Will Trump’s 39th Iran promise be another fanciful claim or the real deal?

2 hours ago 2

Iona Cleave

June 13, 2026 — 12:48pm

New York: At least 39 times, Donald Trump has declared that a deal between the US and Iran is close, imminent or nearly complete.

On Thursday (US time), he stated that a “great settlement” had been agreed. The scepticism was immediate. By Friday morning, both sides were publishing contradicting accounts of what had been decided, unravelling the hope that the end of the war was near.

US President Donald Trump in the Oval Office during the week.Bloomberg

The world has grown accustomed to the wildly oscillating cycle: will they or won’t they make a deal?

The US president often makes public threats of a return to all-out war, only to later pull back dramatically. Then come grand statements, hailing major diplomatic progress and claiming the conflict is nearing its end. The markets rally, oil prices fall, political pressure on the White House eases – and yet no resolution comes.

The Iran war has been narrated through the eyes of the US president. The view from Tehran has almost always been different.

“High-stakes diplomacy is traditionally about ambiguity, table-setting, but here it is all being conducted out in the public: Trump threatens a return to war and then shifts to diplomatic engagement,” said Jonathan Guyer, program director at the Institute for Global Affairs at Eurasia Group. Bluff or no bluff, he said: “It lacks a clear strategy.”

People from Tehran province gather in support and allegiance to the new leader, Seyyed Mojtaba Khamenei, while holding the Iranian flag and images of both the new and former leaders of Iran, on Friday at Palestine Square. Getty Images

Whether this is another fanciful claim or the real deal, “We don’t know. It is a total ‘he said, she said’ situation,” he said.
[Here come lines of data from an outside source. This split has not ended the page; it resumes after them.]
Ga 4.151 10.379 6.324
Zn 4.337 7.415 6.421
O 4.134 1.772 6.455
O 2.41 7.422 6.452
O 9.495 8.419 6.497
Zn 0.152 12.291 6.552
O 12.48 8.597 6.677
Zn 10.917 9.734 6.874
Zn 1.395 9.211 7.011
O 5.886 10.543 7.046
O 1.871 3.859 7.1
Ga 1.86 5.775 7.243
O 11.902 1.036 7.267
Ga 11.925 6.996 7.324
Zn 10.088 12.745 7.546
O 8.187 2.937 7.73
O 2.992 10.103 7.7
O 2.052 0.378 7.782
Ga 7.455 4.68 7.903
Zn 8.955 7.349 7.913
O 5.49 7.474 7.932
Zn 4.729 2.908 7.973
O 0.464 11.037 8.105
Zn 6.037 12.447 8.054
O 5.648 4.575 8.251
O 0.458 6.275 8.36
Zn 1.85 2.382 8.455
Zn 6.041 9.196 8.547
O 10.408 10.958 8.548
Ga 2.267 11.568 8.648
O 2.981 6.004 8.747
O 10.778 7.573 8.657
O 7.946 12.531 8.674
O 6.042 1.54 8.841
O 8.147 6.034 8.945
Ga 4.795 6.082 8.949
Ga 11.819 1.444 9.072
Ga 7.956 1.612 9.09
O 10.002 1.23 9.17
O 4.327 12.18 9.198
O 3.478 2.428 9.44
Ga 12.054 11.074 9.444
O 7.761 9.642 9.545
O 0.186 2.715 9.586
Ga 8.809 11.153 9.561
Ga 4.566 1.06 9.934
Ga 1.451 6.525 9.97
O 12.305 12.76 10.211
Ga 11.323 7.961 10.334
O 5.195 9.346 10.407
O 2.097 10.994 10.396
O 2.186 8.108 10.625
O 12.29 9.623 10.588
Zn 4.045 10.945 10.716
O 4.893 6.377 10.771
Zn 8.189 6.55 10.777
O 8.185 2.05 10.885
O 1.655 4.901 10.861
O 12.625 6.893 11.047
O 9.631 11.779 11.107
Zn 9.719 0.917 11.192
Ga 0.341 3.611 11.18
Ga 6.868 9.423 11.227
Ga 1.257 9.575 11.228
O 9.807 7.605 11.25
Zn 4.014 8.017 11.326
O 7.334 4.882 11.425
O 5.041 0.79 11.662
O 11.405 1.879 11.903
O 4.589 3.738 11.897
Ga 12.38 0.284 12.033
Ga 5.667 5.28 11.996
Ga 2.847 4.289 12.124
O 7.422 7.921 12.068
O 7.157 11.008 12.107
Ga 7.933 3.332 12.158
O 1.59 2.889 12.42
O 12.072 4.529 12.415
O 4.156 11.02 12.602
Ga 8.838 11.437 12.746
O 1.181 0.005 12.823
Ga 12.25 6.42 12.794
Zn 5.686 12.095 12.782

A periodic cell (Ga48HO96Zn24, charge +1), relaxed in HSE06:
169
Lattice="12.835 0 0 0 12.835 0 0 0 12.835" pbc="T T T"
Ga 4.995 2.182 -0.001
Ga 9.173 8.033 0.108
O 1.43 10.015 0.232
Ga 10.937 3.233 0.26
O 9.267 3.763 0.432
O 3.749 8.262 0.421
O 6.725 2.509 0.494
O 11.636 12.164 0.602
O 9.003 0.317 0.667
Ga 1.906 1.483 0.736
O 3.022 5.449 0.662
O 9.403 9.849 0.688
O 5.687 5.948 0.854
O 10.863 7.244 0.861
Ga 3.261 9.963 0.894
O 0.725 7.101 1.027
O 3.634 1.794 1.161
Ga 0.317 11.215 1.159
Ga 7.574 1.163 1.54
Ga 4.128 6.832 1.492
O 8.56 7.074 1.604
O 6.249 12.774 1.633
Zn 1.635 5.615 1.946
Zn 10.617 0.4 2
O 11.159 2.539 1.982
O 12.084 9.834 1.979
Ga 6.912 6.583 2.063
Ga 0.182 8.284 2.325
Ga 10.282 10.031 2.316
O 1.06 1.735 2.415
Ga 10.208 6.948 2.624
O 5.554 7.778 2.571
O 3.666 10.598 2.59
O 0.104 4.817 2.687
O 1.139 11.734 2.765
O 8.191 2.218 2.889
Ga 12.694 3.054 2.886
O 5.056 3.873 2.89
Zn 3.813 2.361 3.008
Zn 9.653 3.474 3.037
O 9.832 11.662 2.983
Zn 5.04 12.031 2.983
O 3.178 6.338 3.103
O 1.669 8.787 3.312
Zn 6.827 3.511 3.388
O 9.665 8.675 3.42
O 10.289 5.304 3.542
O 7.308 5.457 3.484
O 11.946 7.327 3.476
Ga 0.517 0.374 3.643
O 4.648 0.877 3.849
Ga 2.247 10.549 3.811
O 11.534 0.599 3.915
Ga 5.613 8.956 3.938
Ga 4.097 4.954 3.977
O 6.129 10.707 4.011
O 2.828 3.605 4.214
Ga 12.198 5.705 4.322
Zn 2.127 7.352 4.527
O 12.646 3.133 4.739
Ga 10.069 12.082 4.752
O 7.052 8.072 4.881
Ga 8.708 8.938 4.967
Ga 6.795 6.205 5.074
H 0.3 10.079 5.084
O 9.776 3.157 5.155
O 1.072 5.658 5.182
O 4.225 8.935 5.154
O 1.242 0.662 5.266
Ga 5.535 1.411 5.319
O 6.766 2.761 5.268
Ga 1.421 3.795 5.327
O 5.001 5.866 5.32
O 1.124 10.511 5.343
O 8.623 10.767 5.326
O 3.453 11.704 5.28
Zn 9.685 5.066 5.509
Zn 11.324 1.92 5.566
Ga 6.91 11.284 5.565
O 9.355 0.626 5.866
Ga 8.387 2.226 5.933
O 11.263 11.405 5.948
O 11.345 5.818 6.05
O 6.528 0.113 6.146
Ga 2.872 0.46 6.085
O 7.975 5.531 6.301
Ga 4.15 10.379 6.319
Zn 4.353 7.407 6.42
O 4.133 1.767 6.454
O 2.425 7.4 6.451
O 9.493 8.429 6.5
Zn 0.144 12.287 6.551
O 12.486 8.595 6.694
Zn 10.923 9.732 6.878
Zn 1.408 9.199 7.004
O 5.881 10.537 7.043
O 1.871 3.879 7.092
O 11.901 1.038 7.273
Ga 1.877 5.777 7.266
Ga 11.939 6.99 7.327
Zn 10.094 12.751 7.543
O 8.182 2.936 7.725
O 2.992 10.109 7.695
O 2.062 0.377 7.783
Ga 7.459 4.682 7.9
Zn 8.98 7.338 7.912
O 5.485 7.474 7.946
Zn 4.742 2.905 7.977
O 0.46 11.048 8.107
Zn 6.044 12.45 8.054
O 5.655 4.582 8.248
O 0.47 6.281 8.367
Zn 1.856 2.392 8.453
Zn 6.031 9.201 8.557
O 10.409 10.965 8.559
Ga 2.261 11.568 8.64
O 10.794 7.561 8.658
O 7.954 12.543 8.675
O 6.046 1.541 8.847
O 2.988 6.009 8.764
O 8.165 6.021 8.94
Ga 4.801 6.081 8.959
Ga 11.823 1.445 9.074
Ga 7.956 1.616 9.086
O 10.009 1.242 9.162
O 4.337 12.184 9.2
O 3.486 2.424 9.433
Ga 12.056 11.078 9.444
O 0.187 2.713 9.593
O 7.751 9.667 9.553
Ga 8.809 11.164 9.561
Ga 4.569 1.058 9.932
Ga 1.454 6.528 9.981
O 12.294 12.759 10.216
Ga 11.328 7.959 10.334
O 5.196 9.346 10.419
O 2.095 10.989 10.382
O 2.182 8.108 10.637
O 12.295 9.621 10.577
Zn 4.04 10.946 10.708
O 4.897 6.375 10.777
Zn 8.205 6.532 10.779
O 8.193 2.057 10.873
O 1.66 4.905 10.867
O 12.625 6.894 11.049
O 9.608 11.789 11.112
Zn 9.726 0.921 11.171
Ga 0.349 3.62 11.177
Ga 6.868 9.429 11.23
Ga 1.256 9.579 11.223
O 9.818 7.601 11.252
Zn 4.015 8.013 11.333
O 7.328 4.88 11.436
O 5.029 0.797 11.661
O 11.401 1.869 11.907
O 4.581 3.747 11.913
Ga 12.386 0.288 12.034
Ga 5.665 5.28 12.004
Ga 7.933 3.328 12.149
Ga 2.844 4.297 12.139
O 7.437 7.927 12.051
O 7.151 10.999 12.129
O 1.585 2.903 12.427
O 12.069 4.526 12.402
O 4.153 11.022 12.595
O 1.181 0.022 12.823
Ga 12.236 6.415 12.789
Ga 8.83 11.437 12.751
Zn 5.68 12.099 12.784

But Trump’s insertion into the discussion, independent of negotiations taking place elsewhere, “raises the stakes for diplomatic success and increases the potential for the talks to catastrophically backfire”.

More importantly, Guyer said, his constant yo-yoing “creates a lack of trust in US diplomatic postures”.

On Friday, Trump furiously denied that Washington had agreed to major concessions to Tehran after Iranian state media published a draft 14-point deal.

A woman passes an anti-American mural on the wall of the former US embassy, now a museum, in Tehran on Friday.AP

“The terms that Iran leaked out to the Fake News have NOTHING to do with the terms that were agreed to, in writing,” Trump wrote on his Truth Social platform as unease grew in Washington.

The leaked draft includes demands that the US and its allies spend at least $US300 billion ($426 billion) on reconstructing Iran, American forces withdraw from around Iran, and $US24 billion in frozen Iranian assets be released.

Those terms offer Iran much of what it has demanded since the start of the war and no meaningful concessions from Iran that would align with core US demands, beyond the reopening of the Strait of Hormuz to allow the global economy to breathe again.

Trump wrote that the leaked draft “bears no relation to the truth”. Instead, the White House claims that Iran agreed to just five points, including destroying its nuclear material, dismantling its nuclear program and no longer funding terrorist proxies.

A US official said the deal was “performance-based”, meaning that none of the sanctions would be lifted or frozen assets returned.

There still appears to be a wide disconnect between both sides, raising concerns that Trump’s “grand settlement” is far from being signed.

“Iran and the US have two very different approaches to, and conceptions of, negotiations,” said Mehran Kamrava, a professor who specialises in Middle Eastern politics and Iran studies at Georgetown University in Qatar.

“Iran approaches it as long, drawn-out theories of discussions, whereas the Trump administration views it as quick and decisive, something the president can use to declare a swift victory. The Trump administration is playing poker, whereas Iran plays chess,” he said.

Experts have long argued that Trump’s strategy of brinkmanship and coercive diplomacy will not yield results with the Islamic Republic. Its rulers feel emboldened after surviving attacks by two of the world’s most powerful militaries and have made clear that they are negotiating from a position of strength.

“Both sides, by virtue of their rhetoric, need to declare victory. The negotiations have been so torturous because coming up with a win-win scenario is extremely difficult, if not impossible,” Kamrava said.

Not all the signals are negative.

Abbas Araghchi, Iran’s top diplomat, said on Friday that a memorandum of understanding between the countries “has never been closer”.

It was an unusually positive statement from a senior official. Both US and Iranian sources have suggested a broad framework has been accepted, though the terms are not yet known.

“We have been here before,” Kamrava said. “Our traditional assumptions about internal relations and mechanics of negotiations are obsolete when it comes to Donald Trump.

“As a result, any declaration of imminent American attack on Iran or imminent end to the hostilities through negotiations needs to be taken with a huge grain of salt. Unless a deal is finalised, there is no deal.”